We’ve made it! It’s time to take all the inner work you’ve been doing and communicate your boundary!
Proactive Versus Reactive Boundary Setting
As we discussed earlier, you might not realise what your limit is until someone exceeds it. In these cases you are communicating your boundary reactively. In other situations you will be communicating a boundary up front. Here’s an example of both…
Example (Reactive Boundary Setting)
Earlier I shared the example of how my kickboxing class timetable changing crossed 3 of my personal boundaries – time, financial and emotional. In this example, what I needed to do was uphold a boundary after a situation had occurred where I felt it had been crossed.
But in this example I don’t need to outwardly state to the instructor that they have violated my boundary. What I need to do, is keep my boundary in mind whilst problem solving how I am going to approach the situation.
So rather than saying “I will no longer be continuing with these classes because your choice of timetable has violated my personal boundaries.” What I did was explain that I had signed up to a monthly rolling contract with the expectation I could go weekly, but as that was no longer the case could I please change my payment plan to pay as you go.
Communicating your boundaries isn’t always about explicitly stating what they are to the other person.
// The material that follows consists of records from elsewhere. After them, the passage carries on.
## Cu3VO4 (I-42m)
DFT-r2SCAN results
cell volume per atom: 11.5 Å3/atom

## tetragonal K2BaMnFe2O6 (I-42d, #122)
r2SCAN+U results
cell volume per atom: 16.1 Å3/atom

PuInK2Br6 (P2_1/c, no. 14) was studied in r2SCAN+rVV10, where its cell volume per atom equals 35.2 Å³ per atom.
Within r2SCAN + SOC, ordered Rb0.5K0.5LiTe (P4mm, no. 99) is found to have a spin splitting of the valence band of 0.00 meV and a spin splitting of the conduction band of 0.00 meV.
ZnAg2Ba3 (P4/mmm, no. 123) was studied in r2SCAN meta-GGA, where its optical absorption per unit volume of a small spherical particle in water between 400 and 700 nm equals 28 μm²/μm³ and its optical absorption per unit volume of a small spherical particle in water between 700 and 1350 nm equals 14 μm²/μm³.
MnCaBa2N4 (Pbca, no. 61) was studied in r2SCAN meta-GGA, where its magnetic moment equals 0.12 μB/atom.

Often it’s about basing the decisions you make and action you take on your personal boundaries, and then the resulting communication will be a representation of those boundaries.
Example (Proactive Boundary Setting)
Let’s look at an example of proactive boundary setting. You have just finished a Tutorial and your Tutor asks you to stay behind for 15 minutes to discuss your recent assignment. You feel like you should say yes because this is a person in a position of authority, but staying behind will mean that you are late for work.
Setting a boundary in this instance doesn’t require you to say “No I can not stay behind because this violates my person boundaries of time.” Instead it gives you permission to be able to say “No, I’m sorry I’m not available.” Whilst looking to provide an alternative solution. “Is there an alternative time that works for you?”
Apply Your Thinking:
Think of a time where you’ve struggled to say “No”
Make a list, or draw a mindmap, of how you could problem solve that situation in a different way. For example, what other solutions you could propose to the person that allows you to say “No” but for them to get what they also need.
Read: How To Feel Comfortable Setting Boundaries (5 mins)
Read this article to learn more about using compassion to set boundaries and feeling comfortable doing so.
Read: How To Set Boundaries Without Guilt (8 mins)
Read this article for additional tips on guilt-free boundary setting.
3 Top Tips When Communicating Boundaries
Use “I” Statements
Frame your boundaries in terms of your own feelings and needs rather than blaming or accusing the other person. This helps to keep the focus on your own boundaries without provoking defensiveness.
Be Clear and Specific
Clearly articulate what your boundaries are and how you expect them to be respected. Vagueness can lead to misunderstandings, so providing specific examples can help clarify your intentions.
Set Consequences
Clearly communicate the consequences of crossing your boundaries. This can help reinforce the importance of respecting your limits and encourage accountability.